We have long known that for Russia, nuclear weapons are a talisman of its great global power status. This veritable obsession with status grips Russian political actors across the board. Moreover, as I’ve argued earlier, one reason for Russia’s many resorts to force, not only in Ukraine, is to prove to China and itself that it truly is a great power that is worthy of alliance with China (Bundnisfahig in German). Thus it has loosened the conditions of its deterrence and if facing a catastrophic defeat (which in Ukraine is any defeat), especially if supported by Western deliveries of conventional missiles capable of attacking Russia, will face severe internal pressures for nuclear use.

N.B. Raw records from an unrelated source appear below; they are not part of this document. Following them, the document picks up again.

Q: What does LDA give for a sheet of BN (P-6m2) (2 layers) (remark: doubtful)?
A: The valence band maximum below the vacuum level is 6.22 eV.

Task: estimate the optB86b-vdW result for a two-dimensional crystal of rhombohedral BiSbSe2Te (R3m, no. 160) (2-layer).
Answer: calculated direct gap Eg,dir 0.577 eV
Measurements on bulk BiSbSe2Te (tetradymite solid solution, R-3m) find a band gap of 0.3 eV (77 K, scanning tunneling spectroscopy).

Task: estimate the PBEsol result for trigonal In3PSb2 (P3m1, no. 156).
Answer: bulk modulus K 48 GPa

Q: What does r2SCAN+rVV10 give for the trigonal Co2NiSi6(11-20) surface (P-3m1, no. 164) (3.8 Å thin film)?
A: The density of states within about 0.2 eV of the Fermi energy is 0.476 states/eV per atom.

Task: estimate the PBEsol result for the orthorhombic Ta2GeSi3(010) surface (Amm2, no. 38) (9.3 Å thin film).
Answer: surface energy γ 2.29 J/m^2

Task: estimate the LDA (VWN) result for the 4H-Ag(0001) surface (P63/mmc, no. 194) (11.8 Å thin film).
Answer: density of states within about 0.2 eV of the Fermi energy 0.286 states/eV per atom

Task: estimate the vdW-DF-cx result for Ti-site In in trigonal HfTiS4 (P3m1, no. 156) (sublattice concentration 1/4) (remark: doubtful: it includes the strain energy of another functional's geometry).
Answer: substitutional energy 3.69 eV

Task: estimate the RPBE result for the orthorhombic Sc2TaNbO8(001) surface (Immm, no. 71) (3.4 Å thin film) (remark: doubtful: it includes the strain energy of another functional's geometry).
Answer: surface energy γ 0.69 J/m^2

Q: What does PBEsol give for beta-Co?
A: The lattice constant a is 3.463 angstrom.
In the lab, it shows a = 3.55 Å (fcc (β), 293 K).

Task: estimate the PW91 result for cubic Li3AgCl4 (Pm-3m, no. 221).
Answer: V/N 19.2 A^3/atom

Task: estimate the PBEsol result for the orthorhombic TaTiRu2(100) surface (Pmma, no. 51) (6.6 Å thin film).
Answer: avg. NN distance rNN 2.609 angstrom, height difference between the highest and lowest nuclei in the film 4.458 angstrom and minimum interatomic distance 2.542 angstrom

Q: What does PBEsol give for the neutral Ba self-interstitial in tetragonal Ba2TiNbO6 (P4/mmm, no. 123) (30-atom supercell)?
A: The density of states within about 0.4 eV of the Fermi energy is 0.215 states/eV per atom.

Crystal & Symmetry & System & Functional & Remark & Result \\
\hline
rhombohedral BiInF6 & No. 148 & - & HSE06 & - & ΔEf -2.56 eV per atom \\
tetragonal Zr3Sc3Ru2Pd4 & No. 139 & (110)-plane biaxial strain: +1.6% & SevenNet-l3i5 (machine-learned potential) & without LO-TO splitting & highest-frequency Γ mode without LO–TO splitting 230 1/cm \\
monoclinic scandium vanadate & No. 13 & - & r2SCAN+D3(BJ)-ATM & - & lowest zone-centre optic mode frequency (negative when imaginary) 81.80 1/cm; average electronic part of the relative permittivity 6.044; zero-frequency electronic refractive index (directional average) 2.458 \\
tetragonal YTiSb & No. 129 & - & r2SCAN & - & electron-phonon resistivity at 300 K 44.8 μΩ cm \\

Computed values

Cs3HTe2 [P21/c, monoclinic], (101) surface by r2SCAN+rVV10 → surface formation energy 0.24 J/m2
HfZn [Pm-3m, cubic], (110) surface by DFT-r2SCAN → surface formation energy 1.97 J/m2
AuGe32Si31 [P-43m], (111) surface by DFT-r2SCAN → surface formation energy 1.36 J/m2
MgPt3 [Pm-3m], (110) surface by DFT-r2SCAN → surface formation energy 1.81 J/m2
TlBi2O6 [P42/mnm, tetragonal], (110) surface by DFT-r2SCAN → surface formation energy 0.66 J/m2
Cu2AlSe3 [Cc], (13-3) surface by DFT-r2SCAN → surface formation energy 0.50 J/m2
Ba5SrO6 [C2/m, monoclinic], (131) surface by DFT-PBEsol → surface formation energy 0.36 J/m2
Cs8Hg7NiH8F48 [Cm, monoclinic], (010) surface, without spin polarization by DFT-r2SCAN (remark: may be polar) → surface formation energy 0.20 J/m2
AuSbTe [C2/c, monoclinic], (111) surface by r2SCAN+rVV10 → surface formation energy 0.50 J/m2
PbB2Se4 [P21/c, monoclinic], (110) surface by DFT-r2SCAN → surface formation energy 0.17 J/m2
BaCaTi2O6 [Amm2, orthorhombic], (100) surface by r2SCAN+rVV10 → surface formation energy 1.31 J/m2
Hf2GaC [P63/mmc, hexagonal], (20-21) surface by DFT-r2SCAN → surface formation energy 2.09 J/m2
CaF2 [Fm-3m], (111) surface by DFT-r2SCAN → surface formation energy 0.49 J/m2 [experiment: surface energy = 0.45 J/m² (single crystal, (111) face, low temperature, cleavage)]
Hf3IrCu2 [P-3m1, trigonal], (10-13) surface by DFT-r2SCAN → surface formation energy 1.92 J/m2
Y3ZnN [Pnma, orthorhombic], (100) surface by DFT-r2SCAN → surface formation energy 1.36 J/m2
Hf3CSb [Cmcm, orthorhombic], (010) surface by DFT-r2SCAN → surface formation energy 1.40 J/m2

RhCl(PF<sub>3</sub>)* dissociation into RhCl* and PF<sub>3</sub>* on the Al/Rh-terminated RhAl(110) surface was studied in optB88-vdW//rev-vdW-DF2 (remark: this method puts whole depositions too far uphill), where its reaction energy with each species adsorbed separately equals 0.31 eV.
The etch step *Ga + *OH + HBr(g) → *Ga-Br + H2O(g) (HBr turning OH into H2O) on GaN(10-10) surface with one OH on every surface Ga atom and one H on every surface N atom (0.99 nm² cell) was studied in RPBE//r²SCAN+rVV10 (remark: not checked against measurements), where its energy of the separated products relative to the separated reactants equals -0.53 eV, its reaction energy ΔE<sub>r</sub> (free reactants to adsorbed products, desorption excluded) equals -0.73 eV and its desorption energy E<sub>des</sub> of the volatile product equals 0.20 eV.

Calculated properties

B7NSb6 (space group I-4m2); PET-OMat-S (machine-learned potential); E_f 0.57 eV/atom
PdSn2 (space group Fm-3m), -1.5% uniaxial strain along [001]; revTPSS; electronic density of states near the Fermi level (within about 0.2 eV) 0.388 states/eV per atom; mean Fermi speed 9.555 10⁵ m/s; E_strained − E_unstrained 0.862 meV per atom; uniaxial normal stress (compression negative) -0.795 GPa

In addition, one key point of the Russo-North Korea treaty is that it allowed Russia to compensate for its rising dependence on China to prosecute the war in Ukraine. Observers report that one reason China is uneasy about this treaty is that it reduces its leverage on North Korea. But it also arguably reduces its leverage on Russia who now has a new ally or partner in Northeast Asia. This treaty offers Russia an opportunity to act independently of China in Asia thereby asserting itself as the great Asian power that it wishes to see in the mirror. Since it does the same thing for North Korea, for both powers it represents a way to enlarge their sphere of discretion vis-à-vis China more closely to them because of its anxiety about losing control or leverage over its partners if not allies at a time of growing American pressure on China. Thus, this treaty seemingly reduces Beijing’s “escalation control” over them, allowing them to act more provocatively and freely while China, who has found that it has no other reliable alternatives, must accept their behavior.
Conclusion
Therefore, if we examine these alliance and deterrence dynamics closely, we find some disturbing parallels to the Hohenzollern-Hapsburg double alliance of World War I where both powers trapped themselves and Europe in their obsession with showing everyone else that they were true great powers who would not be elbowed out of their place in the sun. China has thus found that it has no partners or allies other than these states. It now tries to exercise a measure of leverage to prevent them from behaving excessively provocatively or recklessly lest it and they all be driven into a cauldron of fire against their interests. Thus, as stated above, if we ignore these three states’ alliance and deterrence dynamics, we do so at our genuine peril.
- [1]
Alexander Lanoszka, “Military Alliance in the Twenty-First Century,” Polity, 1st edition (March 21, 2022).